Here's an uncomfortable question worth asking before the next one: if you were building your range from scratch today, would you choose the one you have?
For most suppliers the honest answer is no. Ranges accumulate rather than get designed. A flavour extension from 2019 that never found its audience. A pack size added for a promotion that ended years ago. Lines kept because a particular buyer once liked them. Each individual decision made sense at the time; the sum of them is a range where a surprising share of SKUs contribute complexity, cost and very little else.
The tail costs more than it looks
On the surface, a slow-moving SKU seems almost free to keep. It sells a little, it holds a facing, why not?
Load in the real costs and the picture changes. Short production runs. Working capital tied up in slow stock. Higher waste and markdowns. The trade spend it takes to keep a weak line on shelf. The management attention it absorbs at exactly moments like range reviews. Genuinely profitable tail SKUs exist — but they're rarer than most portfolio reports suggest, because most portfolio reports stop at gross margin.

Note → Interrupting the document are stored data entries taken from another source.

Computed values

GeSn4S5 (R-3m); MACE-MPA-0 (machine-learned potential); Hill-averaged shear modulus G_H: 22.69 GPa; Hill Young's modulus E_H: 60.52 GPa; elastic constant C11: 87.97 GPa; elastic constant C12: 39.21 GPa; elastic constant C13: 52.64 GPa; elastic constant C33: 81.83 GPa
SrW2Si2C (P4/mmm); MACE-MPA-0 (machine-learned potential); Hill-averaged shear modulus G_H: 75.66 GPa; Hill Young's modulus E_H: 193.8 GPa; elastic constant C11: 317.8 GPa; elastic constant C12: 127.3 GPa; elastic constant C13: 76.04 GPa; elastic constant C33: 192.6 GPa
BaSrPtZn (R3m, rhombohedral); SevenNet-l3i5 (machine-learned potential); Hill-averaged shear modulus G_H: 4.47 GPa; Hill Young's modulus E_H: 12.01 GPa; elastic constant C11: 50.85 GPa; elastic constant C12: 31.61 GPa; elastic constant C13: 1.98 GPa; elastic constant C33: 5.95 GPa
calcium metastannate (Cmcm, orthorhombic); DFT-PBEsol; Hill-averaged shear modulus G_H: 71.76 GPa; Hill Young's modulus E_H: 184.1 GPa; isotropic Poisson ratio (VRH): 0.283; longitudinal sound velocity v_l (polycrystalline): 6.484 km/s; polycrystalline shear wave velocity: 3.569 km/s [lab value: CaSnO3 (Pnma): shear modulus = 88 GPa (powder, ultrasonic interferometry); CaSnO3 (orthorhombic, Pnma): longitudinal speed of sound = 6.97 km/s (polycrystal); CaSnO3 (perovskite structure, Pnma): transverse speed of sound = 3.87 km/s (polycrystal)]
MgHgZn2S4 (R3m, rhombohedral); MACE-MPA-0 (machine-learned potential); Hill-averaged shear modulus G_H: 22.90 GPa; Hill Young's modulus E_H: 60.81 GPa; elastic constant C11: 93.75 GPa; elastic constant C12: 41.65 GPa; elastic constant C13: 37.20 GPa; elastic constant C33: 109.9 GPa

There's a competitive cost too. Every facing a passenger SKU occupies is a facing your strongest lines don't get, and shelf space handed to a weak line is space a competitor will happily target.
Give every SKU a job
The discipline that changes range reviews is simple to describe: every SKU in the portfolio gets an explicit role and an action attached to it.

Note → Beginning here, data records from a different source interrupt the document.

Calculated properties

Crystal & Space group & System & Theory & Remark & Result & expt. \\
\hline
orthorhombic hafnium scandium niobium carbide (Hf$_2$ScNb$_5$C$_8$) & Cmmm & two solute atoms far from each other & DFT-r2SCAN & - & closest separation of the Sc atom pair 5.542 Å & - \\
HfZr2Ti3Sn3 & Amm2 & - & DFT (LDA) & doubtful: it includes the strain energy of another functional's geometry & ΔE$_{mix}$ vs. P$\bar{6}$2m ZrTiSn and P$\bar{6}$2m HfTiSn 0.176 meV atom⁻¹ & - \\
MgCu2SiS4 & Pmn21 & Ni substituting for Si, 1 in 4 & B1WC & - & theoretical widest band gap in the vicinity of the Fermi level 1.671 eV; theoretical electronic gap between occupied and empty levels 0.000 eV; total magnetization of the cell 2 Bohr magnetons; maximum local spin moment 1.326 Bohr magnetons & undoped MgCu2SiS4 (Pmn21): band gap 3.2 eV (powder, UV/Vis/NIR diffuse reflectance) \\
A15 IrMo$_3$ & - & Pb replacing Ir, substituted fraction x = 1/8 & DFT-r2SCAN & - & near-Fermi-level density of states (DOS, window half-width ≈ 0.4 eV) 0.990 states/eV per atom & - \\
Ga6Sn & P4/nbm & (100) surface, 8.6 Å film & DFT-r2SCAN & doubtful & near-Fermi-level density of states (DOS, window half-width ≈ 0.2 eV) 0.360 states/eV per atom & - \\
trigonal yttrium palladium zinc silicide (Y$_3$PdZn$_3$Si$_2$) & P31m & neutral Zn monovacancy, 27-atom supercell, elemental reference states & DFT-HSE06 & doubtful: it includes the strain energy of another functional's geometry & defect formation energy 1.74 eV & - \\
monoclinic As$_2$O$_3$ (diarsenic trioxide) & C2 & nanosheet, 2-layer slab & HSE12s & - & conduction band minimum below the vacuum level 1.71 eV & - \\
monoclinic PtZrSSe$_3$ & Pm & - & r2SCAN+D3(BJ)-ATM & - & ΔH$_f$ -0.98 eV atom⁻¹ & - \\
rocksaline MoMgN$_2$ & - & Te replacing Mo, substituted fraction x = 1/8 & r2SCAN+rVV10 & - & substitution energy E$_{sub}$ 8.38 eV & - \\
(001)-oriented orthorhombic La$_3$PSe$_2$ surface & Immm & slab thickness = 19.2 Å & r2SCAN+SOC & - & surface energy 0.79 J/m^2 & - \\
orthorhombic potassium gallium antimonide (KGaSb$_4$) & Pnma & neutral Sb monovacancy (site 3 of 4), 48-atom simulation cell & DFT-r2SCAN & - & avg. 1NN radial relaxation around the defect (+ outward, − inward) -0.313 Å; maximum atomic displacement in the host lattice 0.659 Å & - \\
monoclinic calcium iron nitride (Ca$_2$FeN$_2$) & C2/m & (001) surface plane, slab thickness = 22.5 Å & SevenNet-0 (machine-learned potential) & not the ground state & surface energy 0.70 J/m^2 & - \\
monoclinic Sn$_3$TaS$_4$Se$_4$ & Pm & nanosheet, 1L & rVV10 & - & ΔH$_f$ -0.44 eV atom⁻¹ & - \\
tetragonal sodium lithium telluride (NaLiTe) & P4/nmm & - & PET-OMAD-S (machine-learned potential) & - & frequency of the lowest Γ-point optical mode (negative values denote imaginary frequencies) 68.56 cm⁻¹ & - \\
Sr6SiSn2 & P31m & neutral Sn vacancy, 27-atom cell & DFT-r2SCAN & - & avg. 1NN radial relaxation around the defect (+ outward, − inward) 0.065 Å; maximum atomic displacement in the host lattice 0.371 Å & - \\
Co11PbSi4 & Pm-3m & - & DFT (LDA) & - & maximum local spin moment 1.266 Bohr magnetons; magnetocrystalline anisotropy energy E$_{MCA}$ (positive favors an easy axis) 0.000 meV atom⁻¹; magnetocrystalline anisotropy constant K (K > 0 for an easy axis) 0.000 MJ/m³; orbital magnetic moment of the most magnetic element 0.063 Bohr magnetons & - \\
trigonal In$_4$P$_2$AsSb & P3m1 & neutral In monovacancy (next to 3 P and 1 Sb), 32-atom simulation cell & WC & doubtful & total magnetization of the cell 1.002 Bohr magnetons & - \\
tetragonal Co$_4$Ca$_2$Ge$_3$P & P4mm & - & DFT-r2SCAN & - & near-Fermi-level density of states (DOS, window half-width ≈ 0.4 eV) 0.486 states/eV per atom; spin polarization near E$_F$ 13.78 %; maximum local spin moment 0.541 Bohr magnetons & - \\
(10$\bar{1}$0)-oriented trigonal Ta-Mo compound Ta$_5$Mo surface & P$\bar{3}$m1 & slab thickness = 12.0 Å & DFT-r2SCAN & - & surface energy 3.09 J/m^2 & - \\
monoclinic V$_2$LiNaSe$_3$S & C2/m & - & DFT-PBEsol & doubtful: the gap is so narrow that the bands may be inverted & directional harmonic mean hole mass ⟨1/m$_h$*⟩⁻¹ 1.188 m_0 & - \\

- Grow — the lines you'd back with investment, innovation and your best shelf argument.
- Hold — solid earners that need protection, not investment.
- Fund — lines you'll manage for cash to pay for growth elsewhere.
- Exit — lines you'll trade away, on your terms, for something you want.
That last category is where range reviews flip from defence to offence. Walking in with SKUs you're prepared to give up — in exchange for distribution on a priority line, better positioning, or support for a launch — puts you in a completely different negotiation than clinging to everything. Retailers make ranging decisions on category economics, and a supplier who arrives speaking that language, with a proposal that makes the category better, tends to be treated as a partner rather than a problem.
Do the work before the email arrives
The suppliers who do well out of range reviews aren't the ones who write the best defence documents under deadline. They're the ones who did the portfolio work months earlier, know exactly what each line earns and what job it does, and turn up with a story about where the category is going.
The review email is going to arrive either way. The only question is whether it starts a scramble or executes a plan.